Senator Mark Allen’s office has been apprised that president of the Oklahoma Trucking Association Jim Newport has been communicating with legislators and truckers about Senate Bill 1380. “There appears to be some misunderstanding about the bill that I’d like to clear up,” said Allen.
President and CEO of the Oklahoma Trucking Association (OTA), Mr. Newport serves on the Board of HELP, Inc., a company that OCC regulates, and the parent company of PrePass. The state of Oklahoma partners with PrePass to allow motor carriers to bypass inspection facilities and ports of entry. HELP, Inc. is governed by a Board of Directors. Serving with Mr. Newport as Board Member from Oklahoma is Lynne Jones, Interim Director of Transportation Division at the Oklahoma Corporation Commission.
Various news media sources reported in 2017 that the FBI was investigating a Missouri legislative dispute involving truckers and HELP, Inc. In April 2017, the Missouri Auditor announced an investigation into potential conflicts of interest related to state officials’ placement on the board of a company that provides technology that allows truckers to bypass state weigh stations while also regulating that company.

════════════════

→ **Required action**:
Use the text on Senate Bill 1380 and the Oklahoma Trucking Association to answer these:
1. Who is president of the Oklahoma Trucking Association?
2. What does the partnership between the state of Oklahoma and PrePass allow motor carriers to bypass?
3. In what month and year did the Missouri Auditor announce an investigation?

════════════════

InTlHo (Cmmm, orthorhombic), neutral v(Tl); r2SCAN (remark: 4f moments left out); vacancy-induced Δμ_tot: 0.00 Bohr magnetons
Hf3GeO8 (I-42m), neutral Hf vacancy; r2SCAN; vacancy-induced Δμ_tot: 0.00 Bohr magnetons
Ti5Al2CN2 (R3m), neutral N vacancy; r2SCAN; vacancy-induced Δμ_tot: 0.00 Bohr magnetons
CoPt4 (I4/mmm), neutral Co vacancy; r2SCAN; vacancy-induced Δμ_tot: -2.6 Bohr magnetons
AlGaZnSe4 (I-4, tetragonal), neutral v(Al); r2SCAN; vacancy-induced Δμ_tot: 1 Bohr magnetons
Hf4InN3 (P63/mmc, hexagonal), neutral v(N); r2SCAN; vacancy-induced Δμ_tot: 0.00 Bohr magnetons
In3AsTe3 (Cm), neutral Te vacancy; r2SCAN+rVV10; vacancy-induced Δμ_tot: 0.00 Bohr magnetons
Ti5In2N3 (R-3m, rhombohedral), neutral v(In); r2SCAN; vacancy-induced Δμ_tot: 0.00 Bohr magnetons
antiperovskite Ca3GeN, neutral v(N); r2SCAN; vacancy-induced Δμ_tot: -2.66 Bohr magnetons
BN (F-43m, cubic), neutral v(N); r2SCAN; vacancy-induced Δμ_tot: 1 Bohr magnetons
Tl9Ir4Y11 (Cmmm, orthorhombic), neutral v(Y); r2SCAN; vacancy-induced Δμ_tot: 0.00 Bohr magnetons
Zn2CdS3 (Cc, monoclinic), neutral v(Cd); r2SCAN+rVV10; vacancy-induced Δμ_tot: 0.00 Bohr magnetons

DFT results

Calculations on Cd₂SeTe (No. 123) with r²SCAN yield a crystal density of 6.957 g/cm3, a mean nearest-neighbor separation of 2.952 Å, a unit-cell edge length a of 4.174 Å, a lattice parameter c of 5.910 Å and a ⟨d⟩ from the Cd site to its 6 NNs of 2.953 Å. With PBEsol, we obtain for GdGa₃O₆ (No. 8) a crystal density of 6.344 g/cm3, a mean nearest-neighbor separation of 1.902 Å, a unit-cell edge length a of 12.63 Å, a cell length b of 3.232 Å, a lattice parameter c of 6.035 Å and a lattice parameter β (conventional cell) of 100.7 °. With PBEsol, we obtain for B2 YCu a crystal density of 6.302 g/cm3, a mean nearest-neighbor separation of 2.966 Å, a unit-cell edge length a of 3.425 Å and a ⟨d⟩ from the Cu site to its 8 NNs of 2.966 Å. In the lab, it shows a = 3.476 Å (CsCl type, 298 K). Calculations on KLi₂PS₄ (No. 121) with PBE yield a crystal density of 2.011 g/cm3, a mean nearest-neighbor separation of 2.318 Å, a unit-cell edge length a of 6.509 Å, a lattice parameter c of 8.272 Å and a ⟨d⟩ from the Li site to its 4 NNs of 2.539 Å. With PBE, we obtain for ScY2AlO6 (R3) a crystal density of 4.638 g/cm3, a mean nearest-neighbor separation of 2.039 Å, a unit-cell edge length a of 5.482 Å, a lattice parameter c of 14.27 Å and a ⟨d⟩ from the Y site to its 6 NNs of 2.283 Å. Calculations on TaPtS2Se2 (P-3m1) with PBE+D3(BJ) yield a crystal density of 8.433 g/cm3, a mean nearest-neighbor separation of 2.494 Å, a unit-cell edge length a of 3.512 Å, a lattice parameter c of 11.03 Å and a ⟨d⟩ from the Ta site to its 6 NNs of 2.605 Å. With PBEsol, we obtain for Na2TaNbO6 (R-3) a crystal density of 5.822 g/cm3, a mean nearest-neighbor separation of 2.064 Å, a unit-cell edge length a of 5.498 Å, a lattice parameter c of 13.59 Å and a ⟨d⟩ from the Na site to its 3 NNs of 2.406 Å. Calculations on PtGeSeTe (No. 123) with r²SCAN yield a crystal density of 9.242 g/cm3, a mean nearest-neighbor separation of 2.761 Å, a unit-cell edge length a of 3.905 Å, a lattice parameter c of 5.587 Å and a ⟨d⟩ from the Pt site to its 6 NNs of 2.772 Å. With LDA, we obtain for Ge₃SiS₈ (No. 166) a crystal density of 3.821 g/cm3, a mean nearest-neighbor separation of 2.341 Å, a unit-cell edge length a of 6.812 Å, a lattice parameter c of 16.30 Å and a ⟨d⟩ from the Ge site to its 6 NNs of 2.393 Å. With PBEsol, we obtain for SnVSe₄ (No. 7) a crystal density of 6.077 g/cm3, a mean nearest-neighbor separation of 2.559 Å, a unit-cell edge length a of 6.933 Å, a cell length b of 6.018 Å, a lattice parameter c of 6.408 Å and a lattice parameter β (conventional cell) of 97.14 °. With LDA, we obtain for AuAgSn2 (P-3m1) a crystal density of 10.29 g/cm3, a mean nearest-neighbor separation of 2.775 Å, a unit-cell edge length a of 4.292 Å, a lattice parameter c of 5.487 Å and a ⟨d⟩ from the Ag site to its 8 NNs of 2.829 Å. With PBEsol, we obtain for LaBiRu₂O₆ (No. 123) a crystal density of 8.846 g/cm3, a mean nearest-neighbor separation of 2.119 Å, a unit-cell edge length a of 3.918 Å, a lattice parameter c of 7.898 Å and a ⟨d⟩ from the Ru site to its 6 NNs of 1.967 Å.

According to r²SCAN, Ta at the Σ17 (530)[001] symmetric tilt boundary in bcc Mo (substitutional at a Mo site 3.6 Å from the GB plane, one solute per 0.87 nm²) (remark: this method missed its lab check) has an impurity segregation energy with respect to the substitutional position in bulk Mo (negative = attractive) of 0.17 eV.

At the PBE+U level, Mn₉Zn₃O₁₆ (C2, no. 5) shows a largest on-site spin moment of 4.560 μB.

Simulation summary

When Cu₂RbKC₄ (P4/mmm, no. 123) is calculated with SevenNet-0 (machine-learned potential), the ΔE_f is 0.2 eV atom⁻¹.
We ran WC on orthorhombic tridymite (SiO₂) (C222₁, no. 20) (uniaxial [100] strain of +2%) (remark: doubtful) and found that its harmonic average of the effective mass of holes over crystal directions is 2.496 m0.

At the PBE level, the (001) surface of bcc Fe (Im-3m) (17.0 Å film) shows a mean density of states in a window of roughly ±0.2 eV centred on E_F of 1.073 states/eV per atom, a spin polarisation near the Fermi level of 6.33 % and a largest single-site spin moment (m_max) of 2.917 μB.
At the PBEsol level, Li2CdCl4 (Fd-3m) shows a m_h* (harmonic average over directions) of 1.353 mₑ, an isotropic shear modulus μ (Hill approximation) of 10.68 GPa, an aggregate Young's modulus Y (VRH) of 29.05 GPa, a C11 of 41.15 GPa, a C12 of 31.15 GPa and a C44 of 17.66 GPa.
At the PET-OMAD-S (machine-learned potential) level, CuZn3 (P63/mmc) shows a cell volume per atom of 13 Å3/atom.
According to LDA, a two-dimensional (2D) nanosheet of CdI2-type iron(II) bromide (P-3m1) (1 layer) has a mean density of states in a window of roughly ±0.2 eV centred on E_F of 1.140 states/eV per atom, a spin polarisation near the Fermi level of -100 % and a largest single-site spin moment (m_max) of 3.592 μB.
According to MACE-MPA-0+D3(BJ) (machine-learned potential), a neutral vacant sulfur site (site 2 of 4) in ordered W0.5Mo0.5SSe (Pm) (24-atom cell, from the pure elements) has a ΔE_f of 3.3 eV.
At the PBEsol level, Co2Ag (I4/mmm) shows a cell volume per atom of 13 Å3/atom.
According to PBE, hexagonal cesium magnesium chloride(11-20) surface (7.4 Å film) has an E_vac − E_CBM of 2.0 eV.
According to PBEsol, TiRuNb2O8 (C222) has a mean interatomic distance between ruthenium and its 6 nearest neighbouring atoms of 2.074 Å.
In the lab, Ta2N (hexagonal, P63/mmc) shows a band gap of 0 eV (metallic, no gap). According to PBEsol, ditantalum nitride (I4_1/amd) has a computed E_gap of 0.0 eV.
According to PBEsol, TiGeSi(001) surface (C2/c) (10.8 Å film) has a ⟨d_NN⟩ of 2.556 Å, a film thickness measured between the outermost atomic centers of 9.027 Å and a smallest interatomic separation of 2.484 Å.
According to r²SCAN, nickel on the ruthenium site in LiCrRu2 (Fm-3m) (1 in 16) has a mean density of states in a window of roughly ±0.4 eV centred on E_F of 0.671 states/eV per atom.
At the PBEsol level, In2GaAs2Sb (Cm) shows a cell volume per atom of 28 Å3/atom.
According to SevenNet-0+D3(BJ) (machine-learned potential), ordered In0.5Ga0.5S (P6_3mc) (remark: without LO-TO splitting) has a highest-frequency Γ mode without LO–TO splitting of 318 cm^-1.
At the LDA level, YScInN3(010) surface (Imm2) (7.0 Å film) shows a valence band maximum below the vacuum level of 4.2 eV.
As measured, undoped SiSe2 (phase not stated) has a band gap of 2.4 eV. According to PBE+D3(BJ), chlorine on the selenium site in silicon diselenide (Ibam) (25% Cl) has a computed largest energy gap near the Fermi level of 0.745 eV and a computed gap between the highest occupied and lowest unoccupied levels of 0.412 eV.
In experiments on TaS2 (P63/mmc), the work function is 5.6 eV. According to PBE, a two-dimensional (2D) nanosheet of 2H-tantalum disulfide (2 layers) has an electron work function of 6.0 eV.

════════════════

→ **Output**:
1. Jim Newport
2. Inspection facilities and ports of entry
3. April 2017